Date : 9 décembre 2024 14:00 - Type : Thesis - Roxane JOUSEAU - Amphi B - IUT
Evaluation de la qualité des données numériques pour les tâches de classification |
Data quality has become a focus in a wide array of industrial and research applications. This is especially true for machine learning, as most models rely heavily on data. However, assessing data quality before and after repairing is not an easy task. Indeed, data quality is usually assessed through data dimensions that describe data; however, there are no unified definitions for most of these dimensions and no unified metric for data quality as a whole. First, this thesis investigates the question: ”Is it always better to repair data?” by studying the impact of data deterioration on classification performances before and after repairing data. A method to decompose repairing approaches paired with a metric to evaluate how difficult it is to use different data repairing methods is also proposed. Second, this thesis presents a unified metric to measure data quality for classification tasks. This metric is designed such that no reference data or expertise is needed. It is based upon two main terms: the former evaluates classification performance across a wide range of models, and the latter assesses variations of performance when a low amount of errors is injected into datasets.
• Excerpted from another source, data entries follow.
of 1.47 Å. At a charge of +2, with one unpaired electron and 81% of the atoms' spin on two O, it has 2 Li at 2.06 to 2.26 Å, 2 Ta at 2.17 to 2.25 Å and 1 O at 2.42 Å, and one O atom has moved 2.1 Å away from it, and two O have formed a bond of 1.35 Å. At a charge of +3, it has 2 Li at 2.05 to 2.28 Å, 2 Ta at 2.15 to 2.25 Å and 1 O at 2.46 Å, and one O atom has moved 2.2 Å away from it, and two O have formed a bond of 1.41 Å.", "At a charge of +5 it or the atoms near it can rearrange, but the best such structure that was found misses being stable by 0.42 eV where it comes nearest: it has 1 Li at 1.99 Å, 2 Ta at 2.13 to 2.23 Å and 1 O at 2.42 Å, and one O atom has moved 2.1 Å away from it, and two O have formed a bond of 1.36 Å.", "From its element at 0 K, whatever else that would form, it costs 3.04 eV less.", "These numbers aren't settled, and are only for information. With the Fermi level at the valence-band top, the formation energy came out at −2.11 eV at a charge of +4.", "F₂ and O₂ are taken as no richer than at 1000 K and 1 bar, and all else is at 0 K. With the Fermi level less than 0.71 eV above the valence-band top, or less than 0.18 eV below the conduction-band bottom, its energy is below zero, so it would form until it had pushed the Fermi level back.", "In such a compound of Ta, HSE06's gap may be too wide as well as too narrow, and the levels' depths err with it. The edges' error also passes into the formation energies of charged states, and of those with a shallow or localised carrier.", "The chemical potentials rest on energies at 0 K in r²SCAN, by our DFT code, of the elements, the host and any competing phases, each relaxed within its symmetry and searched for lower magnetic states in small cells. Those phases were picked from lists of known and predicted crystals by earlier calculations and learned potentials' estimates, so one may have been missed. Unmeasured cells that seem to be only the host with a little of the guest weren't counted.", "Between the charges +3 and +2 this F's Bader charge changes by only 0.01 e, so the carriers that make that difference probably lie mostly on the host's atoms.", "Between the charges +2 and +1 this F's Bader charge changes by only 0.01 e, so the carriers that make that difference probably lie mostly on the host's atoms.", "Between the charges +1 and −1 this F's Bader charge changes by only 0.02 e, so the carriers that make that difference probably lie mostly on the host's atoms.", "At a charge of +1, +2 and +3 it has pushed one O so far that it may have taken that atom's site, and left that atom as the interstitial. The two may then cost less apart."], "on HSE06": ["Our DFT code then relaxed the perfect cell and eight of the defect's structures in HSE06, on the same lattice. The perfect cell's atoms moved by up to 0.02 Å, which gained 0.08 eV, and the defect's structures were given the same moves beforehand. The valence-band top is the perfect cell's highest level, moved by HSE06's step from its k-point to the true top. The gap of 5.49 eV is HSE06's by our DFT code on r²SCAN's structure, plus the 0.05 eV by which relaxing widened it at the cell's k-point.", "A charge of +4 or +5 isn't counted, since its last carriers may belong to the host, and stay near the defect only in so small a cell. But it may be a real state of the defect.", "At each structure's end our DFT code searched for a lower electronic state, with the net spin free. The atoms were held in that search, so it can miss a state that is lower only once they have moved. At a charge of +5 the state that counts is that search's, with opposed moments and no net spin, and lies 0.81 eV below the state with no net spin from which the search began, which is part of its gain on relaxing.", "At a charge of +5 the defect was also relaxed from the structure and spin that it has in DD-RSH-CAM, which gave no clearly lower state that it holds tightly.", "With r²SCAN, VASP also relaxed the states that are stable or nearly so in a larger supercell, of 190 atoms whose images lie 13.7 Å apart, and corrected them likewise. That changed their energies by −0.04 eV at +4, −0.04 eV at +3, −0.05 eV at +2, −0.04 eV at +1, −0.03 eV at 0 and −0.02 eV at −1. HSE06 wasn't run in that cell, and its energies at those charges are given the same changes. Any other charge takes the change of the nearest one that was repeated.", "As the Fermi level rises through the gap, the defect's charge seems to go from +5 to +4, then +3, then +2, then +1, then −1. (+5/+4) isn't settled, and came out 0.37 eV above the valence-band top and 5.11 eV below the conduction-band bottom. (+4/+3) isn't settled, and came out 0.55 eV above the valence-band top and 4.94 eV below the conduction-band bottom. (+3/+2) lies 1.41 eV above the valence-band top and 4.08 eV below the conduction-band bottom. (+2/+1) lies 1.56 eV above the valence-band top and 3.93 eV below the conduction-band bottom. (+1/−1) lies 2.47 eV above the valence-band top and 3.02 eV below the conduction-band bottom. It takes more than one electron at once (negative U), and there the charge 0 lies 1.06 eV higher.", "Counting from the valence-band top, the study from r²SCAN's energies, in HSE06's gap of 5.44 eV on r²SCAN's structure, has (+3/+2) at 1.23 eV; (+2/+1) at 1.49 eV; (+1/−1) at 2.34 eV.", "At a charge of −1, it has 1 Li at 1.79 Å and 1 Ta at 1.98 Å. At a charge of +1, it has 2 Li at 2.04 to 2.29 Å, 2 Ta at 2.15 to 2.24 Å and 1 O at 2.41 Å, and one O atom has moved 2.2 Å away from it, and two O have formed a bond of 1.44 Å. At a charge of +2, with one unpaired electron and 89% of the atoms' spin on two O, it has 2 Li at 2.07 to 2.29 Å, 2 Ta at 2.15 to 2.25 Å and 1 O at 2.44 Å, and one O atom has moved 2.1 Å away from it, and two O have formed a bond of 1.29 Å. At a charge of +3, it has 2 Li at 2.05 to 2.30 Å, 2 Ta at 2.14 to 2.25 Å and 1 O at 2.46 Å, and one O atom has moved 2.2 Å away from it, and two O have formed a bond of 1.40 Å. At a charge of +4, with one unpaired electron and 83% of the atoms' spin on three O, it has 1 Li at 2.01 Å, 2 Ta at 2.14 to 2.23 Å and 1 O at 2.39 Å, and one O atom has moved 2.1 Å away from it, and two O have formed a bond of 1.31 Å.", "The defect's own relaxation in HSE06 gained 1.09 eV at +5, 0.21 eV at +4, 0.07 eV at +3, 0.09 eV at +2, 0.04 eV at +1, 0.02 eV at 0 and 0.01 eV at −1.", "At a charge of +5 the correction for the cell's size is 1.1 eV. It takes the charge as a point, and hasn't been tested here at so high a charge, so what rests on that state is less sure than usual.", "The charge +2 is stable by only 0.08 eV, which is within this method's error, so it may not be stable at all. In such a compound of Ta, HSE06's gap may be too wide as well as too narrow, and the levels' depths err with it.", "At a charge of +1, +2, +3 and +4 it has pushed one O so far that it may have taken that atom's site, and left that atom as the interstitial. The two may then cost less apart."], "on DD-RSH-CAM": ["Our DFT code then relaxed the perfect cell and eight of the defect's structures in DD-RSH-CAM, on the same lattice. The perfect cell's atoms moved by up to 0.04 Å, which gained 0.30 eV, and the defect's structures were given the same moves beforehand. The valence-band top is the perfect cell's highest level, moved by DD-RSH-CAM's step from its k-point to the true top. The gap of 6.62 eV is DD-RSH-CAM's by our DFT code on r²SCAN's structure, plus the 0.07 eV by which relaxing widened it at the cell's k-point. DD-RSH-CAM's share of exact exchange falls from 100% at short range to 22% at long range, which is the inverse of the crystal's electronic permittivity, and is half way between at 0.3 Å. Where a band edge is made of d levels whose shell isn't full, DD-RSH-CAM's gap can be far too wide: by 1 to 3 eV in the monoxides from MnO to NiO (Liu et al., 2020, J. Phys.: Condens. Matter 32, 015502). In our tests it is 0.7 eV too wide in TiO₂, whose shell is empty, and in LiCoO₂, whose cobalt has no moment, it is 6.5 eV where HSE06 gives 4.2.", "At each structure's end our DFT code searched for a lower electronic state, with the net spin free. The atoms were held in that search, so it can miss a state that is lower only once they have moved. At a charge of +5 the state that counts is that search's, with opposed moments and no net spin, and lies 1.65 eV below the state with no net spin from which the search began, which is part of its gain on relaxing.", "At a charge of +5 the defect was also relaxed from the structure and spin that it has in HSE06, which gave no clearly lower state that it holds tightly.", "With r²SCAN, VASP also relaxed the states that are stable or nearly so in a larger supercell, of 190 atoms whose images lie 13.7 Å apart, and corrected them likewise. That changed their energies by −0.04 eV at +4, −0.04 eV at +3, −0.05 eV at +2, −0.04 eV at +1, −0.03 eV at 0 and −0.02 eV at −1. DD-RSH-CAM wasn't run in that cell, and its energies at those charges are given the same changes. Any other charge takes the change of the nearest one that was repeated.", "As the Fermi level rises through the gap, the defect's charge goes from +5 to +3, then +2, then +1, then −1. (+5/+3) lies 1.35 eV above the valence-band top and 5.27 eV below the conduction-band bottom. It takes more than one electron at once, but there the charge +4 lies 0.08 eV higher, so near that a negative U isn't shown. (+3/+2) lies 2.14 eV above the valence-band top and 4.48 eV below the conduction-band bottom. (+2/+1) lies 2.44 eV above the valence-band top and 4.18 eV below the conduction-band bottom. (+1/−1) lies 3.28 eV above the valence-band top and 3.35 eV below the conduction-band bottom. It takes more than one electron at once (negative U), and there the charge 0 lies 0.96 eV higher.", "Counting from the valence-band top, the study from r²SCAN's energies, in HSE06's gap of 5.4 eV, has (+3/+2) at 1.23 eV; (+2/+1) at 1.49 eV; (+1/−1) at 2.34 eV. That puts (+3/+2) 4.21 eV, (+2/+1) 3.94 eV and (+1/−1) 3.10 eV below HSE06's conduction-band bottom.", "At a charge of −1, it has 1 Li at 1.78 Å and 1 Ta at 1.98 Å. At a charge of +1, it has 2 Li at 2.06 to 2.30 Å, 2 Ta at 2.14 to 2.24 Å and 1 O at 2.40 Å, and one O atom has moved 2.2 Å away from it, and two O have formed a bond of 1.41 Å. At a charge of +2, with one unpaired electron and 92% of the atoms' spin on two O, it has 2 Li at 2.08 to 2.30 Å, 2 Ta at 2.14 to 2.24 Å and 1 O at 2.44 Å, and one O atom has moved 2.1 Å away from it, and two O have formed a bond of 1.28 Å. At a charge of +3, it has 2 Li at 2.06 to 2.32 Å, 2 Ta at 2.13 to 2.24 Å and 1 O at 2.45 Å, and one O atom has moved 2.2 Å away from it, and two O have formed a bond of 1.37 Å. At a charge of +5, it has 1 Li at 1.98 Å, 2 Ta at 2.15 to 2.22 Å and 1 O at 2.39 Å, and one O atom has moved 2.1 Å away from it, and two O have formed a bond of 1.29 Å.", "The defect's own relaxation in DD-RSH-CAM gained 2.34 eV at +5, 0.46 eV at +4, 0.18 eV at +3, 0.22 eV at +2, 0.11 eV at +1, 0.04 eV at 0 and 0.02 eV at −1.", "At a charge of +5 the correction for the cell's size is 1.1 eV. It takes the charge as a point, and hasn't been tested here at so high a charge, so what rests on that state is less sure than usual.", "In the study in r²SCAN, the last hole at a charge of +5 is bound hardly more deeply, if at all, than one that traps itself in the perfect crystal, which gains 0.79 eV with its self-interaction avoided. So it may belong or pass to the host, and that charge may not be stable.", "At a charge of +1, +2, +3 and +5 it has pushed one O so far that it may have taken that atom's site, and left that atom as the interstitial. The two may then cost less apart."]}, "run_times": ["HSE06 single point, with a search for lower states, in our DFT code (80 atoms): 491 s on 8 vCPUs (AMD EPYC).", "HSE06 relaxation, with a search for lower states, in our DFT code, 10 runs (80 to 81 atoms): 593 to 4,356 s each on 8 vCPUs (AMD EPYC, Intel Xeon).", "HSE06 band edges of the host in our DFT code (10 atoms): 16 s on 16 vCPUs (AMD EPYC).", "DD-RSH-CAM single point, with a search for lower states, in our DFT code (80 atoms): 1,283 s on 8 vCPUs (Intel Xeon).", "DD-RSH-CAM relaxation, with a search for lower states, in our DFT code, 10 runs (80 to 81 atoms): 509 to 7,572 s each on 8 vCPUs (AMD EPYC, Intel Xeon).", "DD-RSH-CAM band edges of the host in our DFT code (10 atoms): 32 s on 16 vCPUs (AMD EPYC).", "HSE06 single point of a reference in our DFT code (2 atoms): 5 s on 8 vCPUs (AMD EPYC).", "r²SCAN single point, with a search for lower states, in our DFT code, 5 runs (80 to 81 atoms): 55 to 357 s each on 8 vCPUs (AMD EPYC, Intel Xeon).", "r²SCAN single point of a reference in our DFT code (2 atoms): 5 s on 8 vCPUs (AMD EPYC).", "G₀W₀ of the host in our DFT code (10 atoms): 8 s on 16 vCPUs (AMD EPYC).", "G₀W₀ of a doped supercell in our DFT code, 2 runs (81 atoms): 188 to 271 s each on 16 vCPUs (Intel Xeon)."]}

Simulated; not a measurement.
{"material": "amorphous Ga₂O₃", "defect": "S in place of Ga", "method": "These results are calculated by density functional theory, in the hybrid HSE06 unless a key names another functional. The film is modelled by 6 periodic cells, with no surface, which were chosen from 8 for a low energy and a wide gap. First the learned potential PET-MAD-S 1.6 quenched them from the melt at about 50 K/ps, with springs to keep hot anions from pairing. r²SCAN then aged each by keeping whichever of over 100 local disturbances lowered it, and r²SCAN+rVV10 relaxed it to zero stress. Plain r²SCAN then relaxed its atoms once more. Each site is a random Ga atom of a cell. The film only relaxes about the defect, and isn't melted or annealed with it, so an impurity that was there during growth may be bonded otherwise. Our plane-wave PAW DFT code relaxed each charge at fixed volume and spin, first in r²SCAN (500 eV) from distorted starts and from the neighbouring charges' structures, and then in HSE06 (450 eV) from the best of those, at the k-point (¼, ¼, ¼), with Γ too for the band edges. Spin–orbit coupling and zero-point motion are left out. Charged cells have Kumagai and Oba's correction, and vertical levels that of Gake et al., both in our own code, with the film's dielectric constants from perturbation theory in r²SCAN, at Γ in one to three of its cells.", "known_error": "In our tests, mostly on vacancies, H and main-group guests in oxides and nitrides, a site's thermodynamic level in HSE06 moved by 0.05 eV in VASP at the same structures (root mean square), by 0.2 in a cell four times as large, and by 0.2 with 60% more starts, which moved a mean of six sites by 0.1. Most hardly moved, and a few by 1 eV or more. Those starts moved HSE06's vertical levels by 0.4 eV, and formation energies in both HSE06 and r²SCAN by 0.2, apart from two sites in Si₃N₄. Where we compared them, HSE06's gaps of such cells lay from about 1.5 eV 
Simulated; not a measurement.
{"material": "amorphous Hf₅₁Zr₂₃Nb₁₈Si₈ oxide", "family": "amorphous high-κ oxides", "design": {"base": "Hf", "second": "Nb", "second_percent": 18, "third": "Si", "third_percent": 8, "fourth": "Zr", "fourth_percent": 23, "nitrogen": 0}, "nominal_atomic_percent": {"Hf": 16.5, "Nb": 5.83, "O": 67.64, "Si": 2.59, "Zr": 7.44}, "method": "One cell of this glass, which learned potentials quenched from the melt and DFT then relaxed. One cell's values scatter about the glass's. Springs kept the hot anions from pairing. So fast a quench leaves more disorder than a real glass has, and the composition may really crystallise or unmix. VASP then calculated the cells in r²SCAN+rVV10 at one k-point, without spin. A cell counts as relaxed if no force is over 0.15 eV/Å. A learned potential proposes how the ions follow a strain or a field, and directions in which it slides are pinned. That can leave one cell's modulus a fifth too high. The moduli are Voigt's averages, an upper bound. Neighbours are counted within 1.32 times the cation's usual distance to its three nearest anions, and their means are over the cations. The mean bond length averages each kind of bond's median. The formation energy is from the elements' crystals and molecules, whose runs had their own cutoff and k-meshes, with no correction. The electrons' responses are plain r²SCAN's. The spectrum is of independent electrons on a finer mesh, with the empty bands raised by HSE06's shift. Tauc's line is fitted where α is 30,000 to 200,000 per cm, and no gap is given where it ends well below the cells' lowest transitions. The index is at 633 nm, from ε∞ in a finite field, with that spectrum's dispersion.", "check_against_measurements": {"summary": "Against measurements on dense films and bulk glasses of oxides and oxynitrides, this method's mean error, and its root-mean-square error in a change, were: density 1% low and 5% (45 cases); Young's modulus 18% low and 21% (29 cases); index 1% high and 3% (34 cases); dielectric constant κ 3% low and 37% (76 cases); Tauc gap 13% low and 23% (31 cases, and 1 with no value). Over amorphous materials of all sorts, they were 1% high and 2% for 50 bond lengths, and 1% high and 13% for 53 coordination numbers. No formation energy or thermal conductivity was compared.", "properties": {"density": {"bar": "met", "least_change_taken_as_resolved": "12%"}, "Young's modulus": {"bar": "missed, with an error in a change of 21% (23% among films), against a bar of 11% and 64% for predicting no change", "least_change_taken_as_resolved": "26%"}, "refractive index": {"bar": "missed, with an error in a change of 4.1% among films, against a bar of 3.5% and 19% for predicting no change", "least_change_taken_as_resolved": "7%"}, "dielectric constant κ": {"bar": "missed, with an error in a change of 37% (45% among films), against a bar of 15% and 90% for predicting no change", "least_change_taken_as_resolved": "57%"}, "Tauc gap": {"bar": "missed, with an error in a change of 23%, against a bar of 9% and 39% for predicting no change", "least_change_taken_as_resolved": "26%"}, "mean bond length": {"bar": "missed, with an error in a change of 2.7% among films, against a bar of 2% and 22% for predicting no change", "least_change_taken_as_resolved": "4%"}, "mean coordination number": {"bar": "missed, with an error in a change of 13% (15% among films), against a bar of 10% and 69% for predicting no change", "least_change_taken_as_resolved": "17%"}}}, "atoms_in_the_cell": {"Hf": 17, "Nb": 6, "O": 69, "Si": 2, "Zr": 8}, "density_g_per_cm3": 7.325, "youngs_modulus_gpa": 129.202, "mean_coordination": 6.424, "mean_bond_length_angstrom": 2.096, "formation_energy_ev_per_atom": -3.483, "static_dielectric_constant": 21.639, "refractive_index": 2.156, "tauc_gap_ev": 4.288, "bulk_modulus_gpa": 124.568, "shear_modulus_gpa": 48.677, "electronic_dielectric_constant": 4.482, "hse06_gap_between_levels_at_gamma_ev": 4.176, "failures": [], "structure_from_the_learned_potential": {"cubic_cell_side_angstrom": 10.797, "positions_angstrom": {"Hf": [[1.817, 4.231, 8.476], [3.885, 4.565, 0.482], [6.932, 2.847, 0.018], [10.425, 6.86, 2.614], [5.548, 7.894, 0.273], [8.479, 2.148, 2.899], [7.643, 10.445, 0.402], [8.875, 6.84, 5.85], [7.273, 4.084, 5.362], [2.556, 1.237, 4.695], [1.352, 6.831, 5.968], [0.062, 10.706, 2.31], [4.021, 8.594, 5.559], [10.522, 3.937, 0.726], [3.401, 7.586, 8.651], [7.674, 5.704, 1.113], [4.782, 2.813, 7.55]], "Nb": [[4.888, 10.431, 9.042], [0.056, 9.108, 7.932], [0.019, 0.719, 10.01], [10.293, 3.345, 5.922], [5.775, 0.436, 5.545], [5.159, 2.622, 3.082]], "O": [[10.131, 9.633, 6.205], [6.537, 2.331, 6.334], [1.769, 8.454, 7.302], [3.877, 10.478, 4.987], [3.777, 4.972, 2.533], [5.982, 4.844, 0.041], [1.429, 10.444, 8.782], [1.302, 2.126, 8.801], [2.295, 5.395, 4.79], [10.026, 1.894, 7.008], [4.299, 9.227, 7.572], [5.224, 6.887, 9.105], [3.637, 3.837, 9.399], [1.828, 3.869, 0.998], [0.622, 4.675, 6.81], [5.124, 2.961, 1.207], [7.63, 1.228, 9.735], [7.878, 0.15, 6.038], [1.582, 6.386, 2.363], [6.832, 9.125, 1.671], [4.316, 1.766, 5.785], [9.352, 0.096, 3.796], [3.619, 6.851, 6.697], [4.736, 7.072, 4.274], [6.398, 9.517, 9.836], [4.057, 8.829, 1.878], [5.7, 4.762, 6.992], [5.255, 3.896, 4.642], [8.104, 6.489, 7.808], [7.032, 6.268, 5.107], [6.288, 3.14, 8.893], [4.558, 0.588, 10.663], [5.944, 6.715, 1.957], [10.354, 8.21, 9.487], [9.631, 10.555, 0.545], [6.418, 1.253, 3.98], [8.358, 3.681, 7.21], [3.781, 6.589, 0.459], [10.428, 7.152, 7.254], [5.976, 0.473, 7.662], [3.213, 2.814, 3.576], [7.239, 1.281, 1.467], [8.383, 8.584, 4.74], [10.069, 2.325, 10.298], [10.308, 1.971, 2.112], [9.204, 4.977, 5.3], [10.632, 6.988, 4.672], [7.429, 7.095, 10.511], [3.624, 1.142, 8.283], [3.202, 3.909, 6.868], [10.608, 4.614, 2.696], [0.892, 2.815, 4.684], [2.075, 6.169, 8.748], [8.78, 2.669, 4.779], [8.358, 6.718, 2.781], [8.244, 4.74, 9.857], [3.818, 9.023, 10.074], [6.998, 3.6, 3.181], [8.43, 3.633, 1.231], [9.753, 10.683, 8.669], [5.944, 9.277, 5.013], [4.378, 0.898, 2.604], [10.727, 8.747, 2.277], [2.366, 8.044, 4.591], [0.132, 4.707, 9.6], [9.791, 6.03, 0.687], [1.87, 0.132, 3.132], [1.71, 0.81, 6.436], [1.382, 0.249, 0.591]], "Si": [[2.048, 0.943, 7.972], [8.941, 10.074, 5.168]], "Zr": [[4.172, 5.241, 5.549], [6.703, 7.762, 3.598], [8.024, 1.732, 7.674], [3.359, 10.634, 1.356], [3.422, 7.012, 2.603], [1.766, 4.261, 3.122], [9.636, 6.256, 9.286], [6.616, 5.398, 8.767]]}}, "structure_relaxed_by_dft": {"cubic_cell_side_angstrom": 10.751, "positions_angstrom": {"Hf": [[1.8, 4.224, 8.414], [3.863, 4.558, 0.496], [6.899, 2.836, 0.007], [10.366, 6.814, 2.635], [5.509, 7.835, 0.276], [8.476, 2.164, 2.872], [7.586, 10.396, 0.426], [8.824, 6.806, 5.826], [7.235, 4.06, 5.338], [2.539, 1.239, 4.668], [1.357, 6.74, 6.014], [0.081, 10.655, 2.286], [3.98, 8.569, 5.552], [10.473, 3.906, 0.714], [3.368, 7.577, 8.65], [7.634, 5.666, 1.139], [4.746, 2.835, 7.508]], "Nb": [[4.915, 10.396, 9.013], [0.062, 9.07, 7.876], [10.739, 0.721, 9.968], [10.23, 3.319, 5.896], [5.756, 0.43, 5.526], [5.155, 2.58, 3.06]], "O": [[10.122, 9.621, 6.151], [6.511, 2.315, 6.326], [1.781, 8.464, 7.211], [3.873, 10.443, 4.957], [3.763, 4.978, 2.526], [5.952, 4.831, 0.043], [1.415, 10.396, 8.759], [1.303, 2.136, 8.782], [2.318, 5.382, 4.749], [10.003, 1.867, 6.984], [4.264, 9.193, 7.582], [5.194, 6.875, 9.067], [3.606, 3.872, 9.349], [1.821, 3.849, 0.993], [0.609, 4.671, 6.744], [5.103, 2.954, 1.197], [7.549, 1.178, 9.703], [7.86, 0.157, 6.0], [1.54, 6.321, 2.33], [6.803, 9.073, 1.716], [4.29, 1.76, 5.764], [9.32, 0.116, 3.751], [3.63, 6.829, 6.693], [4.721, 7.055, 4.262], [6.388, 9.429, 9.809], [4.054, 8.779, 1.892], [5.682, 4.737, 6.952], [5.218, 3.839, 4.627], [8.066, 6.466, 7.784], [6.97, 6.223, 5.109], [6.255, 3.126, 8.852], [4.629, 0.602, 10.644], [5.901, 6.666, 1.945], [10.34, 8.205, 9.468], [9.571, 10.505, 0.551], [6.427, 1.243, 3.971], [8.347, 3.657, 7.176], [3.717, 6.575, 0.406], [10.372, 7.138, 7.238], [5.984, 0.426, 7.609], [3.203, 2.783, 3.517], [7.213, 1.293, 1.48], [8.356, 8.554, 4.702], [9.953, 2.323, 10.198], [10.301, 1.969, 2.045], [9.149, 4.951, 5.266], [10.603, 6.936, 4.686], [7.412, 7.05, 10.47], [3.628, 1.15, 8.282], [3.183, 3.927, 6.822], [10.525, 4.557, 2.703], [0.894, 2.786, 4.656], [1.98, 6.194, 8.534], [8.749, 2.635, 4.76], [8.306, 6.668, 2.811], [8.209, 4.7, 9.819], [3.786, 9.031, 10.077], [6.973, 3.599, 3.17], [8.391, 3.623, 1.235], [9.685, 10.641, 8.617], [5.92, 9.221, 5.03], [4.397, 0.864, 2.592], [10.681, 8.703, 2.273], [2.37, 7.978, 4.542], [0.148, 4.714, 9.568], [9.741, 5.994, 0.708], [1.889, 0.117, 3.101], [1.724, 0.807, 6.423], [1.375, 0.251, 0.569]], "Si": [[2.05, 0.942, 7.963], [8.92, 10.042, 5.124]], "Zr": [[4.213, 5.275, 5.485], [6.659, 7.754, 3.57], [8.001, 1.697, 7.661], [3.356, 10.568, 1.322], [3.352, 7.003, 2.637], [1.743, 4.226, 3.116], [9.585, 6.264, 9.284], [6.587, 5.377, 8.731]]}}, "run_times": ["melt and quench on the learned potential PET-MAD-S 1.6 (with VASP's single points, to correct its pressure), 6 runs (99 to 102 atoms): 6,951 to 10,820 s each on 4 vCPUs (AMD EPYC).", "r²SCAN+rVV10 relaxation in VASP, 6 runs (99 to 102 atoms): 427 to 1,256 s each on 16 vCPUs (AMD EPYC, Intel Xeon).", "r²SCAN response to a field in VASP, 4 runs (99 to 102 atoms): 1,614 to 2,801 s each on 16 vCPUs (AMD EPYC, Intel Xeon).", "r²SCAN+rVV10 force constants in VASP, 4 runs (99 to 102 atoms): 493 to 923 s each on 16 vCPUs (AMD EPYC, Intel Xeon).", "r²SCAN+rVV10 elastic constants in VASP, 6 runs (99 to 102 atoms): 948 to 1,293 s each on 16 vCPUs (AMD EPYC, Intel Xeon).", "HSE06 levels in VASP, 4 runs (99 to 102 atoms): 252 to 316 s each on 16 vCPUs (AMD EPYC).", "r²SCAN optical spectrum in VASP, 4 runs (99 to 102 atoms): 805 to 1,136 s each on 16 vCPUs (AMD EPYC, Intel Xeon)."]}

Finally, this thesis proposes a metric to measure the degree of data repairability combined with a metric of the difficulty of using a repairing pipeline.
Le jury est composé de :
Sébastien Salva, Université Clermont-Auvergne, Directeur de thèse
Chafik Samir, Université Clermont-Auvergne, Directeur de thèse
Laurent d’Orazio, Université de Rennes, Rapporteur
Nicoleta Rogovschi, Université Paris 5, Rapportrice
Mireille Batton-Hubert, Ecole nationale supérieure des mines de Saint Etienne, Examinatrice.